Saturday, July 23, 2011

Hurling Quarter Final Previews

Dublin v Limerick

First things first: It is of course tough to bluff your way through previews for games, when team sheets aren't available. Even allowing for the calamity that has befallen the Dublin camp in the last 24 hours, one could point out that the 'sons of Ger Loughnane' Anthony Daly and Davy Fitzgerld are only repeating the sins of the father by keeping their cards so close to their chest until match day. Perhaps it's a quaint GAA tradition, ( Alex Ferguson isn't expected to announce who is playing three days before a match ) but also perhaps in this case both managers have very good reasons.

In Daly's case whatever plans and strategies the Clarecastle man had to recover from the Leinster final would have had Conal Keaney at their hub. Perhaps with the former football star being a focus for puck outs, he might have felt himself able to release Ryan O'Dwyer to the edge of the square. In a general tactical sense Dublin's task doesn't necessarily change too much for Sunday. Both sides, are to a certain extent, prisoners of slightly different formula that result in neither getting the ball into the full forward line quickly enough.
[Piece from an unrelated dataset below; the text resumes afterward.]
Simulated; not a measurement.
{"formula": "Ti6Sn2ON", "space_group": "C2/m", "property": "plasma frequency and Fermi velocity", "method": {"name": "r²SCAN", "program": "The DFT code and BoltzTraP2 26.3.1", "known_error": "In our tests on 28 metals, its plasma frequencies missed the measured ones by 13% in the median and were mostly too high, most of all in the magnets Fe and FeSn, at 1.7 and 2.6 times the measured."}, "notes": ["BoltzTraP2 interpolated the bands from 1443 irreducible k-points. The sums over the Fermi surface are at 300 K, without spin–orbit coupling. The plasma frequency is Drude's, unscreened. All electrons are taken to have one mean free path λ, which isn't calculated. Correlations that make electrons heavier are left out.", "These are the figures of the magnetic order that is given, and can change much with that order."], "caution": "The crystal's structure or ground state is in some doubt; see the notes after the results.", "structure": {"cell": {"a": 10.288, "b": 5.655, "c": 6.571, "beta": 129.5}, "sites": [["Ti", "4i", 0.2513, 0, 0.1953], ["Ti", "8j", 0.0448, 0.2535, 0.2991], ["Sn", "4i", 0.2499, 0, 0.7801], ["O", "2a", 0, 0, 0], ["N", "2d", 0, 0.5, 0.5]], "relaxed_in": "r²SCAN", "starting_structure": "a calculated one from the Alexandria database"}, "values": {"plasma_frequency_eV": 2.61, "rms_fermi_velocity_1e5_m_per_s": 2.4, "resistivity_times_mean_free_path_1e-16_ohm_m2": 19.1, "lowest_plasma_frequency_eV": 2.27, "highest_plasma_frequency_eV": 2.87, "resistivity_times_mean_free_path_along_best_axis_1e-16_ohm_m2": 16.7, "resistivity_times_mean_free_path_along_worst_axis_1e-16_ohm_m2": 24.3}, "ground_state": {"method": "r²SCAN", "program": "dft", "energy_above_hull_meV_per_atom": 57, "magnetic_order": "antiferromagnetic", "kind_of_order_is_decided_in_this_method": false}, "notes_on_the_results": {"notes": ["The plasma frequency is 2.87 eV along b, 2.64 at 15° from c and 2.27 at 15° from the normal to the bc plane, with a root mean square of 2.61. On their own k-mesh, these sums have 0.67 states per eV and atom at the Fermi level.", "The resistivity times λ is 16.7 × 10⁻¹⁶ Ω m² along b, 17.7 at 9° from c and 24.3 at 9° from the normal to the bc plane, with a harmonic mean of 19.1.", "The remaining notes are on the crystal's structure and ground state.", "DFT often gives a metal weak moments that the real one lacks, so this one's may not be real."]}, "run_times": {"this_property": ["r²SCAN single point with band energies, 9 runs (20 atoms, 300 k-points, spin-polarised): from 62 s (bands at 74 k-points) to 3.0 min (bands at 320 k-points) on 16 vCPUs, summing to 15 min.", "BoltzTraP2, band interpolation and Boltzmann transport, 4 runs (20 atoms, 24 bands): from 5 s (74 irreducible k-points) to 12 s (1,443 irreducible k-points) on 4 vCPUs, summing to 28 s.", "Together these used 4.1 vCPU-hours."]}}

In fairness to Daly he could at least make the point that he's using the players at his disposal close to their maximum. Whatever the effect of coaching it could never be said that it is the natural game of Dotsie O Callaghan, and to a lesser extent Paul Ryan, to charge towards goal the minute they receive the ball. But however it's achieved Dublin should be alive to getting behind a full back line that, thus far, has shown an over propensity to attack the ball. If Wexford were comfortably defeated in one respect in the qualifiers they were also a goal threat.
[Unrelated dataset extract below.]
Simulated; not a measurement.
{"formula": "K3NaU2S6", "space_group": "C2/m", "property": "Bader charges", "method": {"name": "r²SCAN+rVV10, with Bader's analysis of the density", "program": "our DFT code", "known_error": "In our tests on over 100 crystals, our DFT code's and VASP's mean charges of an element differed by 0.01 e in the median, and by about 0.3 e at most, in perchlorates, where our DFT code's match a calculation with all the electrons."}, "notes": ["A Bader charge is not an oxidation state: in a salt it's usually smaller, and in an alloy it also counts how the atoms share the space.", "Our own script averages the atoms' charges, and gives any maximum of the density on a bond between two like atoms of a non-metal or metalloid to those atoms.", "Electrons between the atoms, as in an electride, count as an atom's unless the density has a maximum there.", "The values leave out spin–orbit coupling.", "The remaining notes are on the crystal's structure and ground state.", "A partly filled 5f shell has several states in r²SCAN, and a calculation can end in one that is up to 0.1 eV per atom above the lowest, with another gap and another ranking of the magnetic orders.", "The ground state's moments on uranium are the spins alone, without the orbital moments that spin–orbit coupling brings. The real moments on uranium, and their order, may be quite different, or they may vanish.", "r²SCAN puts the filled 5f levels of uranium too high and the empty ones too low, which can close a gap, and then makes its magnetic order unreliable.", "The ground state's two gaps alone don't show whether spin–orbit coupling has inverted the bands.", "r²SCAN+rVV10 can give a metal moments that are too large, or that the real one lacks, and can choose the wrong order."], "caution": "The crystal's structure or ground state is in some doubt; see the notes after the results.", "structure": {"cell": {"a": 7.078, "b": 12.249, "c": 7.603, "beta": 107.99}, "sites": [["K", "2a", 0, 0, 0], ["K", "4g", 0, 0.3428, 0], ["Na", "2d", 0, 0.5, 0.5], ["U", "4h", 0, 0.1674, 0.5], ["S", "4i", 0.2115, 0, 0.7028], ["S", "8j", 0.2481, 0.3209, 0.7068]], "relaxed_in": "r²SCAN+rVV10", "starting_structure": "a calculated one from the Alexandria database"}, "values": {"mean_charges_e": {"K": 0.8, "Na": 0.86, "U": 2.11, "S": -1.25}, "mean_basin_volumes_Å3": {"K": 21.0, "Na": 9.5, "U": 19.8, "S": 33.6}}, "ground_state": {"method": "r²SCAN+rVV10", "program": "our DFT code", "energy_above_hull_meV_per_atom": 0, "magnetic_order": "ferromagnetic", "kind_of_order_is_decided_in_this_method": false}, "notes_on_the_results": {"notes": ["The remaining notes are on the crystal's structure and ground state.", "The magnetic order is undecided, since the lowest states are too close to rank with confidence.", "The magnetic order is in doubt, since the runs that ranked the orders may have filled the orbitals differently.", "The ground state's bands, in r²SCAN+rVV10, touch or overlap only slightly, and that functional can close a real gap."]}, "run_times": {"this_property": ["Our DFT code, r²SCAN+rVV10 single point with Bader charges (12 atoms, 294 k-points, spin-polarised): 59 s on 16 vCPUs (AMD EPYC)."]}}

Donal O' Grady doesn't have the excuse of cutting cloth. He has at his disposal a goalscoring full forward throwback ( Kevin Downes ) the likes of which we haven't seen in a while. O'Grady apparently was annoyed at his players against Waterford that they didn't get the ball into the young Na Piarsigh star quicker. However one wonders why, on the evidence of the league final, that instruction wasn't drilled into the players in training ad infinitum. One suspects, despite media reportage that treats the Limerick manager almost a deity, that he still hasn't settled on a happy medium for his new side between long ball and possession keeping. In the Wexford match Downes was still rather starved of possession. Plus the talent that Graham Mulcahy evinced that evening would be better exhibited closer to goal rather than trying to pick and run at the physical Dublin side from midfield.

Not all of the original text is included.